> Problem description
Output, word for word, the lines of this listing that fall between the line with "SnCl4 & P2/c" and the line with "Formula; Symmetry; Case;", counting both of those lines, and no others.

** Opening Data for the task block **

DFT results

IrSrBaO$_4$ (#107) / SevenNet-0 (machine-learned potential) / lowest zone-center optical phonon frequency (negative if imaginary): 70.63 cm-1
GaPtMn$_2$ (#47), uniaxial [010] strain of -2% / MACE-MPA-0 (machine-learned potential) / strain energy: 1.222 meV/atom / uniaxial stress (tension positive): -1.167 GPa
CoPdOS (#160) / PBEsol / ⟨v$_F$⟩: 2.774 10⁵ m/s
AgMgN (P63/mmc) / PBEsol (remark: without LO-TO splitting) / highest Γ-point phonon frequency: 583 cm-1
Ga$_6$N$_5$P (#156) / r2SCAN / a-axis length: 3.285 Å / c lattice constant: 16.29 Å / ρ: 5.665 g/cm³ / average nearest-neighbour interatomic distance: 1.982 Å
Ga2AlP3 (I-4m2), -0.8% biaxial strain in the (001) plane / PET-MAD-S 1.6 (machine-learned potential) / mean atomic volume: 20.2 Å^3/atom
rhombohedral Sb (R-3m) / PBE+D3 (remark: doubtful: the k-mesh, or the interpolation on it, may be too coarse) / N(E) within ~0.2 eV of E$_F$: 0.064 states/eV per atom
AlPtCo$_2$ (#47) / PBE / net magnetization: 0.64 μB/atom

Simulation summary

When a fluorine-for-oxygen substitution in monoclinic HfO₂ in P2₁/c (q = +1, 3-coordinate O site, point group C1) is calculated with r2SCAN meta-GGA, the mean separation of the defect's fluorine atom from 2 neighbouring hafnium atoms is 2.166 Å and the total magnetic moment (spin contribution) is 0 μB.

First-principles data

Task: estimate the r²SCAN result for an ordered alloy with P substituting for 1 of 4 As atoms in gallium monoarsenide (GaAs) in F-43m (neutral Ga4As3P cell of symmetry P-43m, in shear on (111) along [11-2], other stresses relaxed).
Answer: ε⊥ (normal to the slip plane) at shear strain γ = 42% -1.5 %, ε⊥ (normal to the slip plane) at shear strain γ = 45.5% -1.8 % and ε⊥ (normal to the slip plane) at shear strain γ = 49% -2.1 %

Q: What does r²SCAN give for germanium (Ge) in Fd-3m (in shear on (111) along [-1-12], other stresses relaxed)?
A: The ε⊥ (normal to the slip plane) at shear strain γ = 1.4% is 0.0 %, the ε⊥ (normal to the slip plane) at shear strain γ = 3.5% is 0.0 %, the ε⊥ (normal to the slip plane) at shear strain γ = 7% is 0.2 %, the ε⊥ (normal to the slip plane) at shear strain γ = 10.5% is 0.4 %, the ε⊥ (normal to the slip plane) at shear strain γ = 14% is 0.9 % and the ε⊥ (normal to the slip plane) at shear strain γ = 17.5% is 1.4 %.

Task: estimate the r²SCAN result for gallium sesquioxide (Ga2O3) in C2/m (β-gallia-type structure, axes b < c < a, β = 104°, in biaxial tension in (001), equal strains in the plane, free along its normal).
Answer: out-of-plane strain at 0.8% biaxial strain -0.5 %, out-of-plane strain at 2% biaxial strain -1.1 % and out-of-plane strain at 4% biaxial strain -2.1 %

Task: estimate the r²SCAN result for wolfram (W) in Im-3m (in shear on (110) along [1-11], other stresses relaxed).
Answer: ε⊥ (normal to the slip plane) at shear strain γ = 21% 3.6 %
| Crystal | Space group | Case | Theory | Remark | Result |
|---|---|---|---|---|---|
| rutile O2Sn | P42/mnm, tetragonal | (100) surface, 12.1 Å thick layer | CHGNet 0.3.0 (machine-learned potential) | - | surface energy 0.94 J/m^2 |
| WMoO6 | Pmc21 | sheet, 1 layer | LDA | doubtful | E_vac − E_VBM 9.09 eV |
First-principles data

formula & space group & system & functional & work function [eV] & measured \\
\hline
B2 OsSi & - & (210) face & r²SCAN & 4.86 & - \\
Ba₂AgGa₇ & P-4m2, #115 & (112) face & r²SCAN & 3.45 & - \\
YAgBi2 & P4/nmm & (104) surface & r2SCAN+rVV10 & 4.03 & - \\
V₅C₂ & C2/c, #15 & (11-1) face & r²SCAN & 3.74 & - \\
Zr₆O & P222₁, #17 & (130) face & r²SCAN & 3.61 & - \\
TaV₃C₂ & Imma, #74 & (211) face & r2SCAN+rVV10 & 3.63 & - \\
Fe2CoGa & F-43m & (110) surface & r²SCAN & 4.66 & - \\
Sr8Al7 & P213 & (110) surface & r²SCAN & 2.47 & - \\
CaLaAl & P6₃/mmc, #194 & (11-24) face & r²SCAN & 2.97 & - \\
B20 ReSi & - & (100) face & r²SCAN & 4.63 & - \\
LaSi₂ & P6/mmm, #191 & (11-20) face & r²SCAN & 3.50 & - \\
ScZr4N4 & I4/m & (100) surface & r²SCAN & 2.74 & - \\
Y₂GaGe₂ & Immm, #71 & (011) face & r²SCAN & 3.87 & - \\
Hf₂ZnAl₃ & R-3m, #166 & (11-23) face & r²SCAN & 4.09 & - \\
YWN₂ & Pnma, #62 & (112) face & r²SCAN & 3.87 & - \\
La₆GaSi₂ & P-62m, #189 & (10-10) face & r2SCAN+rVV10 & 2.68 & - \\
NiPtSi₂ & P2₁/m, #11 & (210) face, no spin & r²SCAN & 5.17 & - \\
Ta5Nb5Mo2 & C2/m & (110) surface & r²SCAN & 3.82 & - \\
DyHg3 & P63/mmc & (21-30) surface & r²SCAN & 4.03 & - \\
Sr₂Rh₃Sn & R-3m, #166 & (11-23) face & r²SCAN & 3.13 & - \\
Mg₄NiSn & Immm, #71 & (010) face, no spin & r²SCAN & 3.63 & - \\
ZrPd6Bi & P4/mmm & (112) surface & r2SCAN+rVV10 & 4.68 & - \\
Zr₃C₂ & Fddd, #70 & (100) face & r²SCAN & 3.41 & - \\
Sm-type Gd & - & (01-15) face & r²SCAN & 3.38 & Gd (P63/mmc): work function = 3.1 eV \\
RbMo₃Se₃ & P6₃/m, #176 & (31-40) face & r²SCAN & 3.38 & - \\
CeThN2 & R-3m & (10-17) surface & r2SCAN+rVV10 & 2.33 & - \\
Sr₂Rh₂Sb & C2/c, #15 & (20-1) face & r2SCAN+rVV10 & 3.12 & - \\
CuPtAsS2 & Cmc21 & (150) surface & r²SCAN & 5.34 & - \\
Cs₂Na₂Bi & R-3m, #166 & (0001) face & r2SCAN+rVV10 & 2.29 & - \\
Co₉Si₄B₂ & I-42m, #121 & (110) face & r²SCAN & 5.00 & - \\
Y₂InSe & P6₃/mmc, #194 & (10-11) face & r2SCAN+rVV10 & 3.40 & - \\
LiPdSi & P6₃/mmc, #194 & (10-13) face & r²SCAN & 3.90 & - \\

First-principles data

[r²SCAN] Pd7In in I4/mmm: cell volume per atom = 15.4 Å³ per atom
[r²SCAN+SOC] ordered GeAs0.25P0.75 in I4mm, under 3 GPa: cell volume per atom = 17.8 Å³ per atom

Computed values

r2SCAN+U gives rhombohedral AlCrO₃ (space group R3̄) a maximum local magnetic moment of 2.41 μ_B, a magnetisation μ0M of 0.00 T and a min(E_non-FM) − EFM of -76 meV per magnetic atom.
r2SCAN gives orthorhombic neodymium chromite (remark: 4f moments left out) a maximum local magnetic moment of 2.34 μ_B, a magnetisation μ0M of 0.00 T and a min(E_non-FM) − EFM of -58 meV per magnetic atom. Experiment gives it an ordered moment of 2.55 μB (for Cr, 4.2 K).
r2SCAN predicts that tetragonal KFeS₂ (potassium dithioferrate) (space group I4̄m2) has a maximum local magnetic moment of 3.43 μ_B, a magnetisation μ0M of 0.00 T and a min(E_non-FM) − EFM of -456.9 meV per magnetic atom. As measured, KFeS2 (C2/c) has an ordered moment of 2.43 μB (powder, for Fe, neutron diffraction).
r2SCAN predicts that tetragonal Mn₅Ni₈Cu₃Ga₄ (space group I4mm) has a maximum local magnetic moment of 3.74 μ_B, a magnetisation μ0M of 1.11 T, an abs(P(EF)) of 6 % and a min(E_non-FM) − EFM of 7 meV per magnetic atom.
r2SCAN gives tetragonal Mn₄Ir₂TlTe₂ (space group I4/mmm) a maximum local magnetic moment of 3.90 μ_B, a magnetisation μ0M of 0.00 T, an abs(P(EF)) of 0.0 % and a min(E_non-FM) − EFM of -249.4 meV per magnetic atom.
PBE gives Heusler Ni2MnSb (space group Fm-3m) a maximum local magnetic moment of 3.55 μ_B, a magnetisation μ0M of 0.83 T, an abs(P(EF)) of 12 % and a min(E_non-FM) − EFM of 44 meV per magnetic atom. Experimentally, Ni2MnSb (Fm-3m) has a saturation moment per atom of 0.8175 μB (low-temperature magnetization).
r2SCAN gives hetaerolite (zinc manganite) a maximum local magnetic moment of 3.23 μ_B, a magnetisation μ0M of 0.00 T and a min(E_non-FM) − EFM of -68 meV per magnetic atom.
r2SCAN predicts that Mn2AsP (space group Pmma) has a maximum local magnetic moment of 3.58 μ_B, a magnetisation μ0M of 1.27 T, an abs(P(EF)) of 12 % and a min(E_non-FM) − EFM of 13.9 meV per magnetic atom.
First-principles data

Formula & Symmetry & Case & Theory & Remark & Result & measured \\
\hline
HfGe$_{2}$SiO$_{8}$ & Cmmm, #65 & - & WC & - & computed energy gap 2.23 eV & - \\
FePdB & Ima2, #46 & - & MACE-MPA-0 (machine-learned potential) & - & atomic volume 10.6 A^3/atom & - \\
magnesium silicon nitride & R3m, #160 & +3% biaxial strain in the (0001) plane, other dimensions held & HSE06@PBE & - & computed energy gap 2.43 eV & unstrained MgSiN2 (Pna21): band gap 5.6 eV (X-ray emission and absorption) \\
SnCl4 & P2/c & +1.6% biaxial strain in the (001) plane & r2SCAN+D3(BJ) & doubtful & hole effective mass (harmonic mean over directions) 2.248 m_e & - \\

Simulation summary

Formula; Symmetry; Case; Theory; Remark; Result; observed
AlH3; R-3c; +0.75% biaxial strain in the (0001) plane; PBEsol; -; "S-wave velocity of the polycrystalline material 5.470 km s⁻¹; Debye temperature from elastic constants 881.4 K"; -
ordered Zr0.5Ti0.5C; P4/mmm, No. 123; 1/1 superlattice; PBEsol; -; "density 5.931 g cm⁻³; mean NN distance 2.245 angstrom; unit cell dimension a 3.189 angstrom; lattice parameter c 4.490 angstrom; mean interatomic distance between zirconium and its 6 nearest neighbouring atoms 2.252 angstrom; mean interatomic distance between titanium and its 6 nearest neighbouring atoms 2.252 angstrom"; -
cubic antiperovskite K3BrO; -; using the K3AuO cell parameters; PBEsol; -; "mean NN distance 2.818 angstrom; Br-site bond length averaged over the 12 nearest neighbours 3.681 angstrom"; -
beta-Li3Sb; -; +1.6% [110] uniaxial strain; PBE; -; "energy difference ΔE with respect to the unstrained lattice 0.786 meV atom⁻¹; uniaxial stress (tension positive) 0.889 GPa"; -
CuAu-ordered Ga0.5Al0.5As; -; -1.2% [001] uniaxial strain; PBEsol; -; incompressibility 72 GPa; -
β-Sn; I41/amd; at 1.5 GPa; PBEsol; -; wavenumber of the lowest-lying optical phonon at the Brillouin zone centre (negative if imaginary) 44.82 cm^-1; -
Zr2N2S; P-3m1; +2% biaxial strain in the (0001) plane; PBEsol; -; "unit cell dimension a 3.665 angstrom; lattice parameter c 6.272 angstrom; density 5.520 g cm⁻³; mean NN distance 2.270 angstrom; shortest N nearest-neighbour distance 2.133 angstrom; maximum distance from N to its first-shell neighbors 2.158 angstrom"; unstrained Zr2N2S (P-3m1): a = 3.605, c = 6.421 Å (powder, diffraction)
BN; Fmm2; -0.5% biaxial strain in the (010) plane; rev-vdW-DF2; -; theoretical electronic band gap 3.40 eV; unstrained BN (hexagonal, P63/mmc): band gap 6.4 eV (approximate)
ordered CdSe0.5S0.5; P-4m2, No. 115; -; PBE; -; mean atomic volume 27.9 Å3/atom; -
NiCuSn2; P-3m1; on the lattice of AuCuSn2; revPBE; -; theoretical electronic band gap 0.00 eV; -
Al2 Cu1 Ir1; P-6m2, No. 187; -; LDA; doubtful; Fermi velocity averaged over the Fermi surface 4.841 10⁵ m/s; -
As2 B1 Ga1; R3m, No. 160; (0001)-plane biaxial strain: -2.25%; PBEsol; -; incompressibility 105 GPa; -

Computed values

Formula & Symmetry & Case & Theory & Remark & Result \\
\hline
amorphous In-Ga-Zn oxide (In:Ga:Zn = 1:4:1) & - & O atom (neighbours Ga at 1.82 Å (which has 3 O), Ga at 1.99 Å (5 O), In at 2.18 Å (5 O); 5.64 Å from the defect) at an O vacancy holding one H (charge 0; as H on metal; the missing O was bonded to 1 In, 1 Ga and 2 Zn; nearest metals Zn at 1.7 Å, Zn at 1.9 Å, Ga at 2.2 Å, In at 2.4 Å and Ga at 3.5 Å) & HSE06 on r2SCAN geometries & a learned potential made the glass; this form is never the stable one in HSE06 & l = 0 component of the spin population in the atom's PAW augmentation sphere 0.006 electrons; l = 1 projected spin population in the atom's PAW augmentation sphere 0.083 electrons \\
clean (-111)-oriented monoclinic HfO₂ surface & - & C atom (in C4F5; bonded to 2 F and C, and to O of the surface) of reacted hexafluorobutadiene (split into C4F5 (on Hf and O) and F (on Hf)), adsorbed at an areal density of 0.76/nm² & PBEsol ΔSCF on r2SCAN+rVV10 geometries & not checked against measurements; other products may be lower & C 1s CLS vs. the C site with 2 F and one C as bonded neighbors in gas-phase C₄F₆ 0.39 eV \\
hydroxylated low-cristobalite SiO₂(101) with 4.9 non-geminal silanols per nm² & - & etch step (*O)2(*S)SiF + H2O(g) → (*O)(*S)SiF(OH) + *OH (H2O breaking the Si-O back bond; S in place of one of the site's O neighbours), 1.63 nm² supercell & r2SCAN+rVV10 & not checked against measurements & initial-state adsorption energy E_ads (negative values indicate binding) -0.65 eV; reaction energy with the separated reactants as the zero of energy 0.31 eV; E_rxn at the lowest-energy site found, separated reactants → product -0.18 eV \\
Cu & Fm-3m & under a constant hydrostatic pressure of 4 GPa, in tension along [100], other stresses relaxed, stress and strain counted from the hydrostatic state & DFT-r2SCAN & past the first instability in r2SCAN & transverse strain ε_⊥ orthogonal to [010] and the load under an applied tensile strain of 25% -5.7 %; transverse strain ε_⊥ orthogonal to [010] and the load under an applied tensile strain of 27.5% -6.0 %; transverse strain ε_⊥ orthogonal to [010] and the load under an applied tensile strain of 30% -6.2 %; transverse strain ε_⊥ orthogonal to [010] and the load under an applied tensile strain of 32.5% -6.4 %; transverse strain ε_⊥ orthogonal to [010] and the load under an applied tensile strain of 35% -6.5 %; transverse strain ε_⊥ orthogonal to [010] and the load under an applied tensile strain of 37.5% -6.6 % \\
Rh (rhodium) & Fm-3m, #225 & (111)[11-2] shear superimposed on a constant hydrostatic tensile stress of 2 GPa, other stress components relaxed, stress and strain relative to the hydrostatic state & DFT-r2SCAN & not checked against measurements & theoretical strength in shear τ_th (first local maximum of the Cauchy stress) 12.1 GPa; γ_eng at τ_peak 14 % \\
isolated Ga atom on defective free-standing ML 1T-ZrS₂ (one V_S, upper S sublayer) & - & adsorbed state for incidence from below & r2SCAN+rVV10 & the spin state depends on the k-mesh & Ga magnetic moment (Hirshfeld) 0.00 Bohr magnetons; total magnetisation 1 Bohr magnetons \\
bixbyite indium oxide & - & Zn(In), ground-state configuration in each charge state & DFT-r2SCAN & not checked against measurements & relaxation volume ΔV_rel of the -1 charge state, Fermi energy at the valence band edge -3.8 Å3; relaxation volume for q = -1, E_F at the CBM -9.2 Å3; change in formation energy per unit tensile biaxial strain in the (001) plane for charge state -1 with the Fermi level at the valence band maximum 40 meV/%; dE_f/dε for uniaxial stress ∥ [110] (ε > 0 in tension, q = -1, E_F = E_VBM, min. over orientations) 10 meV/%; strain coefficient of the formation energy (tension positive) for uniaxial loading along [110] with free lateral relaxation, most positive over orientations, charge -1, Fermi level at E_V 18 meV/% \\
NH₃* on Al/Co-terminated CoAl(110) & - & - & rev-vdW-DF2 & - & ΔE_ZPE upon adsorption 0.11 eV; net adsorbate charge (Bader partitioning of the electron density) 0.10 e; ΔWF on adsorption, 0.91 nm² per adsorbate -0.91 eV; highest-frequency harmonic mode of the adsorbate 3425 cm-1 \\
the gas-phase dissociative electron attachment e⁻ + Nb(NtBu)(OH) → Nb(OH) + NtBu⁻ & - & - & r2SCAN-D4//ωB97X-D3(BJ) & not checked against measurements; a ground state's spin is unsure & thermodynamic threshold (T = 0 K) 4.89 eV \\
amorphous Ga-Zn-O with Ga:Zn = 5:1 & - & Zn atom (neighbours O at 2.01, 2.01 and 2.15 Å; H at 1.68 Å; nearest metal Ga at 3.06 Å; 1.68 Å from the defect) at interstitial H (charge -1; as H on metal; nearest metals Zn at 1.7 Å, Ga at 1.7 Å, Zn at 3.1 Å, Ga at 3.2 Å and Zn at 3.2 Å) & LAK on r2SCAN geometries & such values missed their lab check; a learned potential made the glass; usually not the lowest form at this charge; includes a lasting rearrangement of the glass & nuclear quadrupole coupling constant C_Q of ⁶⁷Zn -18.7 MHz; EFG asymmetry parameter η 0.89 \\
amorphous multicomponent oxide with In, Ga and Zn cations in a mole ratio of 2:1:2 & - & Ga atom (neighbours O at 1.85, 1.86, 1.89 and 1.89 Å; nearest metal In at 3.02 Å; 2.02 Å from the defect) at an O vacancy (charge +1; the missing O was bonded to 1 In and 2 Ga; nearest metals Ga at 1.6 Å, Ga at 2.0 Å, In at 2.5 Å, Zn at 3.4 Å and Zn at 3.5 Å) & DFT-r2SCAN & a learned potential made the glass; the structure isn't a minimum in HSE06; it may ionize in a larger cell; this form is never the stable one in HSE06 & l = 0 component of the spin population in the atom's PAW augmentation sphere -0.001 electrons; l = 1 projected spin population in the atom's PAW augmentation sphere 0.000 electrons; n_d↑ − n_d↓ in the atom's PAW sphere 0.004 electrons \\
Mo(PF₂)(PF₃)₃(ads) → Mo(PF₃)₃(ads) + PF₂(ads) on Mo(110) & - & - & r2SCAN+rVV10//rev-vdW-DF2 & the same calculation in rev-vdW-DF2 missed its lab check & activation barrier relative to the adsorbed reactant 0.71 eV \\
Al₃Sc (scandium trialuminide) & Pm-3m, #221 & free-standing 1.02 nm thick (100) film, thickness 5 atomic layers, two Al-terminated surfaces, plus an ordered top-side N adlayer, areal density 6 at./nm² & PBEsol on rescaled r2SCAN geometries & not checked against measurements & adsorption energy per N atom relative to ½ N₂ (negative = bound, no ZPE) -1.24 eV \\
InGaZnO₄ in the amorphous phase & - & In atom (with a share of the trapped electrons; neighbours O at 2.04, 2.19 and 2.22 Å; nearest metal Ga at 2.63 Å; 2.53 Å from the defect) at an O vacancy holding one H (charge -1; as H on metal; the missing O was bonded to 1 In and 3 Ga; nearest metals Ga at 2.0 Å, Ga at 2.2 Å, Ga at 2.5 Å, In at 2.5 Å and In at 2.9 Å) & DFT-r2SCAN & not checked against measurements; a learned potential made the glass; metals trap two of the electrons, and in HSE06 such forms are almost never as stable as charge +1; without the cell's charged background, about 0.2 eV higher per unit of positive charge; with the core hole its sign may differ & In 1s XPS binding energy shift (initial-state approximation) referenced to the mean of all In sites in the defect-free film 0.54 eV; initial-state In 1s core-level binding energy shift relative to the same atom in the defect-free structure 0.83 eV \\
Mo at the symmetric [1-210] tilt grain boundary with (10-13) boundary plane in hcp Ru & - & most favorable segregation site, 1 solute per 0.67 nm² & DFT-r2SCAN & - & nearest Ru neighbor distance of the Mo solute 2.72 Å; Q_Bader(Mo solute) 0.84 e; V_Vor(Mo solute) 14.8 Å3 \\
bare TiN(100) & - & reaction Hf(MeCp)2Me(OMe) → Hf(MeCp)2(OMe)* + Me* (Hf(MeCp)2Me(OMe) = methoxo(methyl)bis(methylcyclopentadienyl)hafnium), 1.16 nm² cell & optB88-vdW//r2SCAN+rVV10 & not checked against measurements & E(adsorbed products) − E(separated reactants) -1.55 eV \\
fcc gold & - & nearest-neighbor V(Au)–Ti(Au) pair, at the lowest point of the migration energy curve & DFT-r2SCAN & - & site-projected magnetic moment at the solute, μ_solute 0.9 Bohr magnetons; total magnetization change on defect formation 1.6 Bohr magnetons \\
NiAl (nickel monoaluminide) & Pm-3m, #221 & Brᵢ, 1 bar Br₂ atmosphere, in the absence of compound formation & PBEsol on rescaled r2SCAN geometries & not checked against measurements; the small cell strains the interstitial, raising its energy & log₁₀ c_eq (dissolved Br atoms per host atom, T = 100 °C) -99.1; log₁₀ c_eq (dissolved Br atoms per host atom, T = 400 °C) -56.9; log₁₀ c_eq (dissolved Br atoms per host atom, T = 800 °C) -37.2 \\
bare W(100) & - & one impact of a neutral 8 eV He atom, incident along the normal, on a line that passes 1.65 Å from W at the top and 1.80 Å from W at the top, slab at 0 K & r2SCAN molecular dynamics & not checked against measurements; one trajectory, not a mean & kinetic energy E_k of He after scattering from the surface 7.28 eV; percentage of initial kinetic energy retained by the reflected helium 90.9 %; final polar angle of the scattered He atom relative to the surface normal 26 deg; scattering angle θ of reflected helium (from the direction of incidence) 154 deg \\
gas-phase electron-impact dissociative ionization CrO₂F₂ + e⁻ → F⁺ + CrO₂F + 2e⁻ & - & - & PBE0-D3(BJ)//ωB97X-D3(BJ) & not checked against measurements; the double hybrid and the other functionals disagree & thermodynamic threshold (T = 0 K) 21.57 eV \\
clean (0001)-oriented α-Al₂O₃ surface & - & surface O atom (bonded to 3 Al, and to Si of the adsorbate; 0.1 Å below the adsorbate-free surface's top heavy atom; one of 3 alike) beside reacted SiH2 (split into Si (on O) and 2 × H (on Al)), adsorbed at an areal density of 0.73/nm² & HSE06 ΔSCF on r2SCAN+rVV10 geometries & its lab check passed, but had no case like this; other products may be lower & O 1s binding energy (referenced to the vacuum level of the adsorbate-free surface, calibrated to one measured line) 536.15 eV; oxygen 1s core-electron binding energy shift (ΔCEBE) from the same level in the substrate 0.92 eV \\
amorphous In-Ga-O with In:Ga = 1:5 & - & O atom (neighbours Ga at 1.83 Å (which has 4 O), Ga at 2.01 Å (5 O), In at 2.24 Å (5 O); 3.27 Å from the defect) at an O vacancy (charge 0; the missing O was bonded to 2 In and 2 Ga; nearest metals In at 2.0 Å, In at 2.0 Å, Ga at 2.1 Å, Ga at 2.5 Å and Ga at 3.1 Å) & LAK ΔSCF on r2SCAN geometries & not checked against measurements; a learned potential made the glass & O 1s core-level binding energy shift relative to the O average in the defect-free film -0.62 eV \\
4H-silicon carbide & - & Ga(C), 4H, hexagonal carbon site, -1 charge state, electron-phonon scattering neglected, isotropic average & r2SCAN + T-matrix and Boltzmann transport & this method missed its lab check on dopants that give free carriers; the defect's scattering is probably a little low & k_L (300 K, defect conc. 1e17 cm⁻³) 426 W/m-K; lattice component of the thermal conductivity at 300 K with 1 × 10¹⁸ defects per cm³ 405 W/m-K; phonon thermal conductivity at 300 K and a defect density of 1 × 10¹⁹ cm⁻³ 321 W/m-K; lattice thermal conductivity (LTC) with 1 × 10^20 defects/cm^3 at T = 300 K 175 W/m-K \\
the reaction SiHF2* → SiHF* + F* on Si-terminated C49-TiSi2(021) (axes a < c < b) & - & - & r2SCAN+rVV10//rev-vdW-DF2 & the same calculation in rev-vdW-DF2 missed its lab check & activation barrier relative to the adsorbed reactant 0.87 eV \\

** Closing Data for the task block **

> Exercise output
SnCl4 & P2/c & +1.6% biaxial strain in the (001) plane & r2SCAN+D3(BJ) & doubtful & hole effective mass (harmonic mean over directions) 2.248 m_e & - \\

Simulation summary

Formula; Symmetry; Case; Theory; Remark; Result; observed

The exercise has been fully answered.